What the task requires:
For the listing that follows, give again exactly the lines from the one with "in P-3m1, #164" to the one with "of 3.30 Å and", including both.

[[ The records open ]]

r²SCAN predicts that Li4Ca5Pt4 in I4/m has a d$_{NN}$(Li–Pt) of 2.67 Å and a d$_{NN}$(Ca–Pt) of 2.96 Å.

r²SCAN predicts that Ba$_{2}$Ag$_{4}$In$_{3}$Sn in P-4m2, #115 has a d$_{NN}$(Ag–In) of 2.79 Å, a d$_{NN}$(Ag–Sn) of 2.87 Å and a d$_{NN}$(Ba–Ag) of 3.69 Å.

r²SCAN predicts that ZrPd2Pt5 in I4/mmm has a d$_{NN}$(Pd–Pt) of 2.78 Å, a closest Pt–Pt contact distance of 2.80 Å and a d$_{NN}$(Zr–Pt) of 2.80 Å.

r²SCAN gives SrMg$_{2}$CuAu$_{4}$ in R-3m, #166 a d$_{NN}$(Cu–Au) of 2.62 Å, a d$_{NN}$(Mg–Au) of 2.72 Å and a d$_{NN}$(Sr–Au) of 3.28 Å.

r²SCAN predicts that SrSn$_{4}$ in Cmcm, #63 has a closest Sn–Sn contact distance of 2.90 Å and a d$_{NN}$(Sr–Sn) of 3.46 Å.

r²SCAN predicts that La2CoIr3Ge4 in P-4m2 has a d$_{NN}$(Co–Ge) of 2.47 Å, a d$_{NN}$(Ir–Ge) of 2.47 Å and a d$_{NN}$(La–Co) of 3.28 Å.

r2SCAN+rVV10 predicts that K$_{2}$MgBr$_{2}$Cl$_{2}$ in I4/mmm, #139 has a d$_{NN}$(Mg–Cl) of 2.46 Å, a d$_{NN}$(Mg–Br) of 2.68 Å and a d$_{NN}$(K–Br) of 3.24 Å.

r2SCAN+rVV10 predicts that Pb$_{3}$CuO$_{4}$ in Cmcm, #63 has a d$_{NN}$(Cu–O) of 1.90 Å and a d$_{NN}$(Pb–O) of 2.28 Å.

r2SCAN+rVV10 gives KAm$_{2}$Br$_{6}$ in P-31m, #162 a d$_{NN}$(Am–Br) of 2.93 Å and a d$_{NN}$(K–Br) of 3.25 Å.

r2SCAN+rVV10 gives K$_{3}$SnCl$_{6}$ in R-3, #148 a d$_{NN}$(Sn–Cl) of 2.46 Å and a d$_{NN}$(K–Cl) of 3.02 Å.

r²SCAN gives Zr$_{3}$CoIn in C2/m, #12 a closest Co–Co contact distance of 2.52 Å, a d$_{NN}$(Zr–Co) of 2.56 Å and a closest In–In contact distance of 3.01 Å.

r²SCAN gives Mn3NiP4 in Pm a d$_{NN}$(Mn–P) of 2.21 Å and a d$_{NN}$(Ni–P) of 2.26 Å.

r²SCAN predicts that Er$_{2}$FeGa$_{8}$ in P4/mmm, #123 has a d$_{NN}$(Fe–Ga) of 2.47 Å, a closest Ga–Ga contact distance of 2.61 Å and a d$_{NN}$(Er–Ga) of 2.96 Å.

r²SCAN predicts that Ti$_{6}$ON$_{5}$ in C2/m, #12 has a d$_{NN}$(Ti–N) of 2.01 Å and a d$_{NN}$(Ti–O) of 2.21 Å.

r2SCAN+rVV10 gives K$_{2}$U$_{2}$PuSe$_{6}$ in C2/m, #12 a d$_{NN}$(U–Se) of 2.88 Å, a d$_{NN}$(Pu–Se) of 2.93 Å and a d$_{NN}$(K–Se) of 3.31 Å.

r2SCAN+rVV10 predicts that La$_{2}$PtTe in P6$_{3}$/mmc, #194 has a d$_{NN}$(La–Pt) of 2.97 Å and a d$_{NN}$(La–Te) of 3.34 Å.

r2SCAN+U predicts that K$_{2}$Pu$_{2}$Cl$_{7}$ in Cmmm, #65 has a d$_{NN}$(Pu–Cl) of 2.86 Å and a d$_{NN}$(K–Cl) of 3.04 Å.

r²SCAN gives Hf$_{2}$PtAu$_{6}$ in C2/m, #12 a d$_{NN}$(Hf–Pt) of 2.78 Å, a closest Au–Au contact distance of 2.79 Å and a d$_{NN}$(Hf–Au) of 2.85 Å.

r²SCAN predicts that LiCaPuO$_{5}$ in C2/c, #15 has a d$_{NN}$(Pu–O) of 1.89 Å, a d$_{NN}$(Li–O) of 1.92 Å and a d$_{NN}$(Ca–O) of 2.28 Å.

r²SCAN predicts that V$_{5}$Rh$_{6}$Ga in Immm, #71 has a d$_{NN}$(V–Rh) of 2.50 Å, a d$_{NN}$(Rh–Ga) of 2.54 Å and a closest V–V contact distance of 2.63 Å.

r²SCAN gives La$_{4}$RuPt$_{2}$ in Pbam, #55 a d$_{NN}$(La–Ru) of 2.72 Å and a d$_{NN}$(La–Pt) of 3.01 Å.

r²SCAN gives Ni$_{2}$Sn$_{2}$Sb in P2$_{1}$/m, #11 a d$_{NN}$(Ni–Sn) of 2.56 Å and a d$_{NN}$(Ni–Sb) of 2.59 Å.

r²SCAN gives Sc5CoPt4 in P4/mmm a d$_{NN}$(Sc–Co) of 2.78 Å and a d$_{NN}$(Sc–Pt) of 2.82 Å.

r²SCAN gives CaPtAu in Imma, #74 a closest Au–Au contact distance of 2.75 Å, a d$_{NN}$(Pt–Au) of 2.75 Å and a d$_{NN}$(Ca–Pt) of 3.20 Å.

r²SCAN gives Ba$_{2}$PtCu$_{3}$Sb$_{4}$ in P-4m2, #115 a d$_{NN}$(Cu–Sb) of 2.67 Å, a d$_{NN}$(Pt–Sb) of 2.71 Å and a d$_{NN}$(Ba–Pt) of 3.50 Å.

r2SCAN+rVV10 predicts that Cs$_{3}$Pb$_{2}$CuCl$_{9}$ in P-3m1, #164 has a d$_{NN}$(Cu–Cl) of 2.43 Å, a d$_{NN}$(Pb–Cl) of 2.79 Å and a d$_{NN}$(Cs–Cl) of 3.77 Å.

r²SCAN gives Tl$_{2}$HgF$_{8}$ in C2/m, #12 a d$_{NN}$(Hg–F) of 2.12 Å and a d$_{NN}$(Tl–F) of 2.14 Å.

r²SCAN gives TaNbGa2 in Pmc21 a closest Ga–Ga contact distance of 2.46 Å, a d$_{NN}$(Nb–Ga) of 2.64 Å and a d$_{NN}$(Ta–Ga) of 2.64 Å.

r2SCAN+U predicts that PbCoTc$_{2}$O$_{8}$ in C2/m, #12 has a d$_{NN}$(Tc–O) of 1.74 Å, a d$_{NN}$(Co–O) of 1.98 Å and a d$_{NN}$(Pb–O) of 2.52 Å.

r2SCAN+rVV10 gives Tl$_{5}$GaI$_{6}$ in C2/m, #12 a d$_{NN}$(Ga–I) of 3.30 Å and a d$_{NN}$(Tl–I) of 3.44 Å.

r2SCAN+rVV10 gives CsLaTe2 in R-3m a d$_{NN}$(La–Te) of 3.25 Å and a d$_{NN}$(Cs–Te) of 3.82 Å.

r2SCAN+U gives CoMn2O4 in P1 a d$_{NN}$(Co–O) of 1.91 Å and a d$_{NN}$(Mn–O) of 1.91 Å.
First-principles data

Calculations on CaLi2Ga (Fm-3m) with GGA-PBEsol (remark: without LO-TO splitting) yield a top zone-centre optical mode of 327 cm-1.
Calculations on cubic Sn3P4 (P-43m) with PET-OMat-S (machine-learned potential) (remark: without LO-TO splitting) yield a top zone-centre optical mode of 308 cm-1.
Calculations on HfGeW2Si2 (Amm2) with MACE-MPA-0 (machine-learned potential) (remark: without LO-TO splitting) yield a top zone-centre optical mode of 362 cm-1.
With r2SCAN meta-GGA, we obtain for cubic PtTbP (F-43m) (remark: without LO-TO splitting) a top zone-centre optical mode of 192 cm-1.
Calculations on HfTiN2O (I4mm) with SevenNet-0+D3(BJ) (machine-learned potential) (remark: without LO-TO splitting) yield a top zone-centre optical mode of 720 cm-1.
With MACE-MPA-0 (machine-learned potential), we obtain for orthorhombic Cd2Mg2S3Se (Cmm2) (remark: without LO-TO splitting) a top zone-centre optical mode of 303 cm-1.
Calculations on triclinic C14H22CuN4 (P-1) (at 0.5 gigapascals) with HSE06+D3(BJ) (remark: doubtful: the cell isn't fully relaxed; without LO-TO splitting) yield a top zone-centre optical mode of 3593 cm-1.
Calculations on trigonal GaAl6ScAs8 (P3m1) with PET-MAD-S 1.6 (machine-learned potential) (remark: without LO-TO splitting) yield a top zone-centre optical mode of 388 cm-1.
Calculations on monoclinic C5FeO5 (C2/c) (at 3 gigapascals) with r2SCAN+D3(BJ) (remark: without LO-TO splitting) yield a top zone-centre optical mode of 2176 cm-1. In the lab, C5FeO5 (C2/c) at ambient pressure shows a highest zone-centre phonon of 2116 cm⁻¹ (120 K, Raman spectroscopy).
Calculations on tetragonal Ga6MoNb (P4/mmm) with GGA-PBEsol (remark: without LO-TO splitting) yield a top zone-centre optical mode of 254 cm-1.
Calculations on orthorhombic BiGa2SbO8 (Immm) with GGA-PBEsol (remark: without LO-TO splitting) yield a top zone-centre optical mode of 727 cm-1.
With GGA-PBEsol, we obtain for TaVB4 (Pmma) (remark: without LO-TO splitting) a top zone-centre optical mode of 949 cm-1.
Calculations on tetragonal Ru6Nb2Ta3Ni (P4mm) with SevenNet-l3i5 (machine-learned potential) (remark: without LO-TO splitting) yield a top zone-centre optical mode of 233 cm-1.
Calculations on triclinic C24H22N2O4 (P-1) with PET-OMat-S+D3(BJ) (machine-learned potential) (remark: without LO-TO splitting) yield a top zone-centre optical mode of 3184 cm-1.
With PET-OMat-S (machine-learned potential), we obtain for SnGeSSe (Pmmn) (remark: without LO-TO splitting) a top zone-centre optical mode of 223 cm-1.
Calculations on V6SnSb (Pm-3) with SevenNet-0 (machine-learned potential) (remark: without LO-TO splitting) yield a top zone-centre optical mode of 218 cm-1.
Calculations on tetragonal PtLaAs (I41md) with GGA-PBEsol (remark: without LO-TO splitting) yield a top zone-centre optical mode of 239 cm-1.
With PET-OMat-S (machine-learned potential), we obtain for MgPb2Hg2Te5 (Imm2) (remark: without LO-TO splitting) a top zone-centre optical mode of 232 cm-1.
With GGA-PBEsol, we obtain for rhombohedral NiLiC2O6 (R-3) (remark: without LO-TO splitting) a top zone-centre optical mode of 1376 cm-1.
With SevenNet-0 (machine-learned potential), we obtain for tetragonal SnScBaF (P4/nmm) (remark: doubtful: it relaxed to a cell whose proportions differ from the given one's by over 8%; without LO-TO splitting) a top zone-centre optical mode of 214 cm-1.
With MACE-MPA-0+D3(BJ) (machine-learned potential), we obtain for monoclinic Sc3SbSe2Te4 (Pm) (remark: without LO-TO splitting) a top zone-centre optical mode of 236 cm-1.
With PET-OMat-S (machine-learned potential), we obtain for hexagonal Ga5NiLa3 (P-62m) (remark: without LO-TO splitting) a top zone-centre optical mode of 158 cm-1.
With MACE-MPA-0 (machine-learned potential), we obtain for rhombohedral In2Ga5P4Sb3 (R3m) (remark: without LO-TO splitting) a top zone-centre optical mode of 339 cm-1.
Calculations on orthorhombic Ni5Mn (Cmmm) with PET-OMat-S (machine-learned potential) (remark: without LO-TO splitting) yield a top zone-centre optical mode of 282 cm-1.
Calculations on orthorhombic Al3Y2 (Cmcm) with GGA-PBEsol (remark: without LO-TO splitting) yield a top zone-centre optical mode of 368 cm-1.
With PET-OMAD-S+D3(BJ) (machine-learned potential), we obtain for trigonal TiLi2Cl6 (P-31m) (remark: without LO-TO splitting) a top zone-centre optical mode of 389 cm-1.
Calculations on tetragonal AlSc2YC (P4/mmm) with vdW-DF2 (remark: without LO-TO splitting) yield a top zone-centre optical mode of 417 cm-1.
With MACE-MPA-0 (machine-learned potential), we obtain for tetragonal Zn4Pt5Fe (P4/mmm) (remark: without LO-TO splitting) a top zone-centre optical mode of 222 cm-1.
With GGA-PBEsol, we obtain for Au3Al5 (Pmmm) (remark: without LO-TO splitting) a top zone-centre optical mode of 303 cm-1.
With GGA-PBEsol, we obtain for triclinic GaNaCl3Br (P1) (remark: without LO-TO splitting) a top zone-centre optical mode of 362 cm-1.
Calculations on RhCo4Ga5 (P4/mmm) with SevenNet-l3i5 (machine-learned potential) (remark: without LO-TO splitting) yield a top zone-centre optical mode of 231 cm-1.
Calculations on tetragonal GaNiPtPd (P4/nmm) with MACE-MPA-0 (machine-learned potential) (remark: without LO-TO splitting) yield a top zone-centre optical mode of 210 cm-1.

DFT results

trigonal Nb$_{2}$N (diniobium nitride) in P-31m, aluminum diffusing by the vacancy mechanism, occupying the Nb lattice site, associated with a missing Nb atom by optB86b-vdW on r2SCAN geometries (remark: not checked against measurements) -> solute-vacancy binding energy (positive if they attract) 0.10 eV
gaseous Zr(OMe)4(CO), name: carbonyltetramethoxozirconium by binary-encounter-Bethe (BEB) theory on Hartree-Fock orbitals with an ωB97M-V threshold (remark: not checked against measurements; Hartree-Fock's electronic state may differ from DFT's) -> total electron-impact ionization cross section at 10 eV 0.134 Å², total electron-impact ionization cross section at 12 eV 0.808 Å², total electron-impact ionization cross section at 15 eV 2.64 Å², total electron-impact ionization cross section at 20 eV 6.96 Å², total electron-impact ionization cross section at 30 eV 14.5 Å², total electron-impact ionization cross section at 50 eV 21.6 Å²
gas-phase electron–SeOBr$_{2}$ collision process yielding the SeOBr⁺ fragment ion, a neutral Br atom and 2 free electrons by B2GP-PLYP-D3(BJ)//ωB97X-D3(BJ) (remark: not checked against measurements) -> thermochemical threshold energy at 0 K 10.92 eV
interstitial H in a non-crystalline In-Ga-Zn mixed oxide (In:Ga:Zn = 3:2:1 by moles of metal), site-averaged by HISS + transition-state theory with r2SCAN prefactors (remark: a learned potential made the glass; not checked against measurements; in r2SCAN it would probably ionise first at some sites) -> log10 of the lowest-barrier hop's rate per second (charge -1, H moves among the metals, at 100 °C) 2.2, log10 of the lowest-barrier hop's rate per second (charge -1, H moves among the metals, at 250 °C) 5.2, log10 of the lowest-barrier hop's rate per second (charge -1, H moves among the metals, at 400 °C) 7.0
4H-SiC(0001), with one H on each top Si atom, reaction Si-H* + Si2Cl6 → Si-Si(SiCl3)Cl2* + HCl (ligand exchange on a hydrogen-ended surface; SiCl3 = trichlorosilyl), 0.98 nm² cell by RPBE//r2SCAN+rVV10 (remark: not checked against measurements; on the hexagonally stacked one of this polytype's two terraces) -> activation barrier (from the adsorbed state) 4.10 eV, transition-state energy (relative to the separated reactants) 4.34 eV, reverse barrier (from the adsorbed products) 2.26 eV, overall barrier (largest rise from any state to a later one, desorption included) 4.34 eV
Cl substituting for Si at the (113) twin boundary in C54 TiSi2, 2.79 solute atoms per nm², with a the shortest axis and c the longest by r2SCAN + Landauer transport (remark: this method missed its lab check on pure metals' clean boundaries; may not be converged) -> specific resistance added to the clean boundary's 0.76 fΩ m², specific resistance 2.43 fΩ m², mean electron reflection probability 59.3 %, Landauer conductance per area 0.2443 ×10¹⁵ S/m²
cubic Cu (copper) in Fm-3m, antimony at a substitutional copper site at the extrinsic stacking fault on the (111) plane by PBEsol on r2SCAN geometries (remark: not checked against measurements) -> segregation energy (on the site nearest the fault plane, negative if bound) -0.145 eV
a Ge dangling bond (backed by two Ge and one O) near the interface of Al2O3 on Ge(001), 0.9 Å into the Ge from interface 1, the upper (001) face of Ge against Al2O3, total charge +1, reaction: Ge-H + H in a bond of the channel → bare Ge + H2 by HISS + transition-state theory with a kT/h prefactor (remark: one path at one site in one model; the bonds that change differ from those named; not checked against measurements) -> log10 of the zero-point-corrected forward rate per second (at 125 °C) 0.6, log10 of the zero-point-corrected forward rate per second (at 400 °C) 5.9
amorphous In-Ga-Zn oxide (In:Ga:Zn = 1:1:4), O atom (bonded to 1 In, 1 Ga and 2 Zn; 3.28 Å from the defect) at an O vacancy holding two H (charge +2; as one H on metal and a hydroxyl; the missing O was bonded to 4 Zn; nearest metals Zn at 2.0 Å, Zn at 2.3 Å, Zn at 2.3 Å, Zn at 2.3 Å and Zn at 3.5 Å) by DFT-r2SCAN (remark: such values missed their lab check; a learned potential made the glass) -> quadrupole coupling C_Q of ¹⁷O -1.72 MHz, field-gradient asymmetry η 0.82
amorphous HfO2 with 6.7 OH per nm², 1-hexene adsorbed, 1.19 nm² cell, gas at 10 Pa by transition-state theory on HSE06-D3(BJ)//r2SCAN+rVV10 (remark: not checked against measurements; one patch of a glass that a learned potential made) -> log10 of the equilibrium fractional coverage by the intact molecule, ignoring reactions (250 °C) -3.6
R-type MoS$_{2}$ homobilayer switching from AbA BcB to AbA CaC stacking by interlayer sliding, strain: -4% biaxial, stacking order: bottom → top, anions: uppercase by DFT (LDA) (remark: not checked against measurements) -> energy of a shear domain wall (Frenkel-Kontorova model) 1.160 eV/nm, energy of a tensile domain wall (Frenkel-Kontorova model) 1.844 eV/nm, width of a tensile domain wall (Frenkel-Kontorova model) 6.71 nm
Si-N bond breaking by H$_{3}$PO$_{4}$ (aqueous, SiO_xN_y cluster model Si(NHSiH$_{3}$)(OSiH$_{3}$)(OH)-NHSiH$_{3}$), associative attack at 1 molar etchant, with 3 more water molecules included explicitly by r2SCAN-D4/SMD//B3LYP-D4 (remark: this method missed its lab check) -> Gibbs energy of the reactant complex relative to the separated reactants (25 °C) 22.1 kJ/mol, Gibbs energy of the first transition state relative to the separated reactants (Si-O forms, 25 °C) 43.6 kJ/mol, Gibbs energy of the intermediate relative to the separated reactants (adduct, 25 °C) 2.9 kJ/mol, Gibbs energy of the second transition state relative to the separated reactants (Si-N breaks, 25 °C) 17.2 kJ/mol, Gibbs energy of the product complex relative to the separated reactants (25 °C) -33.9 kJ/mol
vacancy-compensated antipolar Pbca-ZrO$_{2}$ (6.25 cation% Al, 6.25 cation% Y, 3.12% of O sites vacant), fully relaxed, single Zr$_{28}$Al$_{2}$Y$_{2}$O$_{62}$ SQS by r2SCAN+rVV10 -> effective coordination number of O 3.3, mean bond length of O 2.126 Å
antipolar Pbca ZrO$_{2}$ (100) slab in vacuum (6 cation layers), ε$_{∥}$ = +3% (biaxial), both faces clean, (hkl) in the 10.1 × 5.3 × 5.1 Å setting by r2SCAN+rVV10 (remark: not checked against measurements; it may have no barrier to the lower form; only metastable) -> mean cation Bader charge in cation layer 1 (counted from the surface, mean of both faces) 2.58 e, mean cation Bader charge in cation layer 2 (counted from the surface, mean of both faces) 2.66 e, mean cation Bader charge in cation layer 3 (counted from the surface, mean of both faces) 2.68 e
orthorhombic B3 V2 in Cmcm by LAK (remark: not checked against measurements) -> Fermi surface area summed over both spins 30.3 Å⁻², mean Fermi velocity 4.45 ×10⁵ m/s, density of states at the Fermi level 0.389 states/(eV atom)
CN(ads) layer on ScSi(010) (Sc/Si-term., c < a < b), 1.16 nm² surface supercell by rev-vdW-DF2 (remark: not checked against measurements; the surface itself rearranges; may be far too high, as forms that rebuild the surface were set aside) -> mean formation energy per adsorbate (8.6 per nm², against CH4(g), NH3(g) and H2(g)) 2.09 eV, mean formation energy per adsorbate (9.5 per nm², against CH4(g), NH3(g) and H2(g)) 2.22 eV, mean formation energy per adsorbate (10.3 per nm², against CH4(g), NH3(g) and H2(g)) 2.46 eV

[[ The records closed ]]

Output below:
r2SCAN+rVV10 predicts that Cs$_{3}$Pb$_{2}$CuCl$_{9}$ in P-3m1, #164 has a d$_{NN}$(Cu–Cl) of 2.43 Å, a d$_{NN}$(Pb–Cl) of 2.79 Å and a d$_{NN}$(Cs–Cl) of 3.77 Å.

r²SCAN gives Tl$_{2}$HgF$_{8}$ in C2/m, #12 a d$_{NN}$(Hg–F) of 2.12 Å and a d$_{NN}$(Tl–F) of 2.14 Å.

r²SCAN gives TaNbGa2 in Pmc21 a closest Ga–Ga contact distance of 2.46 Å, a d$_{NN}$(Nb–Ga) of 2.64 Å and a d$_{NN}$(Ta–Ga) of 2.64 Å.

r2SCAN+U predicts that PbCoTc$_{2}$O$_{8}$ in C2/m, #12 has a d$_{NN}$(Tc–O) of 1.74 Å, a d$_{NN}$(Co–O) of 1.98 Å and a d$_{NN}$(Pb–O) of 2.52 Å.

r2SCAN+rVV10 gives Tl$_{5}$GaI$_{6}$ in C2/m, #12 a d$_{NN}$(Ga–I) of 3.30 Å and a d$_{NN}$(Tl–I) of 3.44 Å.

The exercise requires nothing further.